Exercise —
Use the article on Israel's judicial overhaul plans and the economy to answer these questions.
(a) What post does Karnit Flug hold at the Israel Democracy Institute?
(b) Which two things does the article say the changes include?
(c) During which years was Flug governor of the Bank of Israel?
[Opening Text for analysis section]
In Israel, economic concerns grow as judicial overhaul plans remain on the table
“There is a very broad consensus among economists, which is very unusual, expressing grave concerns about the potential effects on the economy of this judicial overhaul,” former Bank of Israel Governor Karnit Flug told JI
Israel’s government must take immediate steps to scrap its judicial overhaul plans if it wants to prevent further decline of the country’s already plunging currency and reverse the current economic trend, former Bank of Israel Governor Karnit Flug told Jewish Insider in an interview last week.
Flug, the vice president for research at the Israel Democracy Institute, adds her voice to the economics experts in Israel who in recent months have raised concerns regarding proposals by Prime Minister Benjamin Netanyahu’s government to make key changes to the country’s structure of government.
Those changes, which include a reform to the way top judges are selected and a block on Supreme Court decisions relating to controversial legislation, combined with elements of the recently passed state budget, could cause irreversible damage to an economy that has been widely envied and broadly celebrated in the past, Flug cautioned.
“There is a very broad consensus among economists, which is very unusual, expressing grave concerns about the potential effects on the economy of this judicial overhaul,” said Flug, who served as Bank of Israel governor from 2013 to 2018. “The reason is that we believe every economy is vulnerable to any change in its institutions that interferes with the checks and balances between the branches of the government.”
[Closing Text for analysis section]
[Opening Information provided section]
Compound	Symmetry	Method	Remark	ΔHf [eV per atom]	experiment
AlAs	Pa-3	AM05	-	-0.27	AlAs (zincblende, F-43m): formation enthalpy -116.3 kJ/mol (300 K)
AlScCu2Se4	I-42m	GGA-PBEsol	-	-0.76	-
SrZnW2O8	I-4	r²SCAN	-	-2.38	-
Cu5InP	P4/mmm	r²SCAN	-	-0.03	-
Ba2Sb2O2Te3	C2/m	GGA-PBEsol	-	-1.40	-
CrSnInF6	P3	r²SCAN+rVV10	doubtful	-2.58	-
Ru3Nb	I4/mmm	optB88-vdW	-	-0.07	-
NbLuS2O2	C2	GGA-PBEsol	-	-2.12	-
Sr3AsBi	Pmmn	GGA-PBEsol	-	-1.03	-
Mg2Pb4S5Se	Pmm2	HSE	-	-0.84	-
ordered W0.8Mo0.2	C2/m	HSE	doubtful: it includes the strain energy of another functional's geometry	0.01	-
Ba3Mg2As4	C2/m	LDA	doubtful: it includes the strain energy of another functional's geometry	-1.07	-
First-principles data

Calculations on the (100) surface of NbWO4 [Cmmm] (7.0 Å film) with PET-MAD-S 1.6 (machine-learned potential) yield a surface formation energy of 1.82 J/m². Calculations on the (001) facet of NaCl-type indium monotelluride (9.2 Å thick film) with DFT (PBEsol) (remark: doubtful) yield a surface formation energy of 0.29 J/m². With DFT (PBEsol), we obtain for a (001) slab of Co₃Pd₂ (roughly 8 Å in thickness, a {210} face of the cubic parent, outermost palladium substituted with nickel) a total magnetic moment per atom of 1.30 μB/atom. Calculations on the point defect Sn_Cd in Na₂CdPb [F4̄3m, #216] (sublattice concentration 1/8) with DFT (PBEsol) yield a mean density of states in a window of roughly ±0.4 eV centred on E_F of 0.278 states/eV per atom. With PET-OMat-S (machine-learned potential), we obtain for the neutral point defect Sb_P in ordered AlP₀.₂₅As₀.₂₅Sb₀.₅ [P1, #1] (32-atom simulation cell, with respect to the elemental phases) a defect formation energy of 0.70 eV. With DFT (PBEsol), we obtain for Nb₂CN [P3m1, #156] a lattice constant a of 3.252 angstrom, a cell parameter along the c axis of 5.793 angstrom, a theoretical density of 6.630 g/cm³, an average nearest-neighbor distance of 2.013 angstrom and a shortest interatomic distance d_min of 2.009 angstrom. Calculations on a neutral Xe interstitial in In3GaS6 [R3] (30-atom cell, from the pure elements) with DFT (PBEsol) (remark: doubtful: the cells may differ in a second way, such as a distortion that only some of them made, so their differences needn't come from the stated change) yield a defect formation energy of 3.31 eV. Calculations on N substituting for S in wurtzite ZnS [P63mc] (1 in 18) with PBEsol+D3(BJ) (remark: doubtful: it includes the strain energy of another functional's geometry) yield a ΔE_sub of 2.64 eV. Calculations on the (112̄0) facet of ordered Hg₀.₅Mg₀.₅Se₀.₅Te₀.₅ [R3m, #160] (11.2 Å thick film) with r²SCAN+D4 (remark: doubtful: it includes the strain energy of another functional's geometry) yield a surface formation energy of 0.34 J/m². Calculations on the neutral point defect Bᵢ in boron nitride [P6̄m2, #187] (in-plane strain: -3% biaxial, plane: (0001), cell size: 36 atoms, μ_B at the B-rich limit) with PET-OMat-S (machine-learned potential) (remark: doubtful: it includes the strain energy of another functional's geometry) yield a defect formation energy of 5.97 eV. Calculations on CaZrTa2O8 [C2] with HSE06@PBE yield a computed largest spacing between adjacent energy levels near the Fermi level of 5.511 eV and a computed energy gap between occupied and unoccupied states of 5.511 eV. With DFT-LDA, we obtain for the (001) facet of cubic CsO₄Cl (8.1 Å thick film) a CBM depth below vacuum of 1.80 eV. Calculations on the (110) surface of Cs2SnBr2I4 [Imm2] (6.6 Å film) with DFT (PBEsol) yield a valence band maximum below the vacuum level of 5.72 eV. With HSE06@PBE, we obtain for a free-standing 2D crystal of gallium(II) sulfide [R3m, #160] (layer count 3) a valence band maximum below the vacuum level of 6.27 eV. Experimentally, GaS (P63/mmc) has an ionisation energy of 6.5 eV. Calculations on hcp Ag [P63/mmc] with SCC-DFTB (tight binding) yield a mean density of states in a window of roughly ±0.2 eV centred on E_F of 0.354 states/eV per atom and a mean Fermi velocity ⟨v_F⟩ of 10.76 10⁵ m/s. With DFT-LDA, we obtain for the neutral point defect P_Hg in HgP₄ [P2₁/c, #14] (periodic cell with 40 atoms) a total spin magnetic moment of the cell of 0.924 μ_B and a maximum spin magnetic moment on a single atom of 0.368 μ_B.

DFT results

According to SevenNet-0 (machine-learned potential), Nb2Cr2CN (P4mm) has an E_form of -0.6 eV/atom.
According to SevenNet-0 (machine-learned potential), K2Na3Ag3Se4 (Cm) has an E_form of -0.8 eV/atom.
According to PBEsol, Pb3GeSi8 (Cm) has an E_form of 0.3 eV/atom.
According to r2SCAN, α-quartz germanium dioxide has an E_form of -1.7 eV/atom. Experimentally, it has a formation enthalpy of -132.6 kcal/mol, or -1.917 eV/atom (hexagonal).
At the PET-OMAD-S+D3(BJ) (machine-learned potential) level, In₂SeS (Cm) shows an E_form of -0.5 eV/atom.
At the MACE-MPA-0 (machine-learned potential) level, Ca₄SeS₃O₁₂ (Pm) shows an E_form of -2.2 eV/atom.
According to PBE, Hf3Ti3NiAl2 (Amm2) (remark: doubtful: it includes the strain energy of another functional's geometry) has an E_form of -0.3 eV/atom.
At the LDA level, Ni₂InSb (Pmn2₁) (remark: doubtful: it includes the strain energy of another functional's geometry) shows an E_form of -0.1 eV/atom.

First-principles data

Crystal, Symmetry, System, Method, Remark, Result
alpha-Al2O3, #167, "Pb incorporated on the Al sublattice (Pb(Al)), q = +1, n_def = 1 × 10²⁰ cm⁻³, no scattering by free carriers", PBEsol (partly with r2SCAN force constants) + T-matrix and Boltzmann transport, the same calculation in r2SCAN missed its lab check on dopants that give free carriers; the defect's scattering is probably a little low, mean phonon scattering rate at 2 THz due solely to defect-induced IFC changes 0.30 ns⁻¹; mean phonon scattering rate at 3 THz due solely to defect-induced IFC changes 1.7 ns⁻¹; mean phonon scattering rate at 4 THz due solely to defect-induced IFC changes 6.4 ns⁻¹; mean phonon scattering rate at 6 THz due solely to defect-induced IFC changes 70 ns⁻¹; mean phonon scattering rate at 8 THz due solely to defect-induced IFC changes 100 ns⁻¹; mean phonon scattering rate at 12 THz due solely to defect-induced IFC changes 130 ns⁻¹
α-cristobalite SiO2(101) with 4.9 single silanols per nm², -, "C atom (in C2H5F4W; bonded to 2 H, C and W) of the adsorbed product of the step O-WF5* + BEt3 → O-WEtF4* + BEt2F (earlier: WF6 binds at O-H and loses F as HF), coverage 0.61 per nm²", PBEsol ΔSCF on r2SCAN+rVV10 geometries, not checked against measurements; the product may have lower forms, core-level C 1s binding-energy shift (relative to C bonded to 3 H and C in gaseous BEt3) -0.35 eV
Rh(111) surface reaction between an adsorbed hfac ligand and HCOOH* that produces H(hfac)* and HCOO*, -, "Hhfac: hexafluoroacetylacetone (enol), hfac: hexafluoroacetylacetonate", harmonic transition-state theory on optB88-vdW//rev-vdW-DF2, the same calculation in rev-vdW-DF2 missed its lab check on barriers; a lower minimum lies just before the saddle, "log10 of the forward rate coefficient in s⁻¹ per surface site at 200 °C, for unit coverages of the reactants 13.0; log10 of the forward rate coefficient in s⁻¹ per surface site at 300 °C, for unit coverages of the reactants 13.1; log10 of the forward rate coefficient in s⁻¹ per surface site at 400 °C, for unit coverages of the reactants 13.0"
P21/c monoclinic phase of Hf0.5Zr0.5O2 with Ga dopants at 12.5% of cation sites and charge-neutralizing O vacancies at 3.12% of sites, -, "epitaxially strained to the (001) plane of the polar phase at +2% biaxial strain, in its own lowest-energy orientation, single Hf14Zr14Ga4O62 SQS", DFT (r2SCAN), not checked against measurements, "average low-frequency dielectric constant at constant strain 18.5; strain-clamped static permittivity along the film normal, with both the long axis and the twofold axis in the plane of the film 20.3; mean optical dielectric constant 4.56; smallest principal static relative permittivity, strain-clamped 16.5; middle eigenvalue of the static dielectric tensor at fixed strain 18.5; largest eigenvalue of the static dielectric tensor at fixed strain 20.4"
[Closing Information provided section]
Written solution —
(a) Vice president for research.
(b) A reform to the way top judges are selected and a block on Supreme Court decisions relating to controversial legislation.
(c) From 2013 to 2018.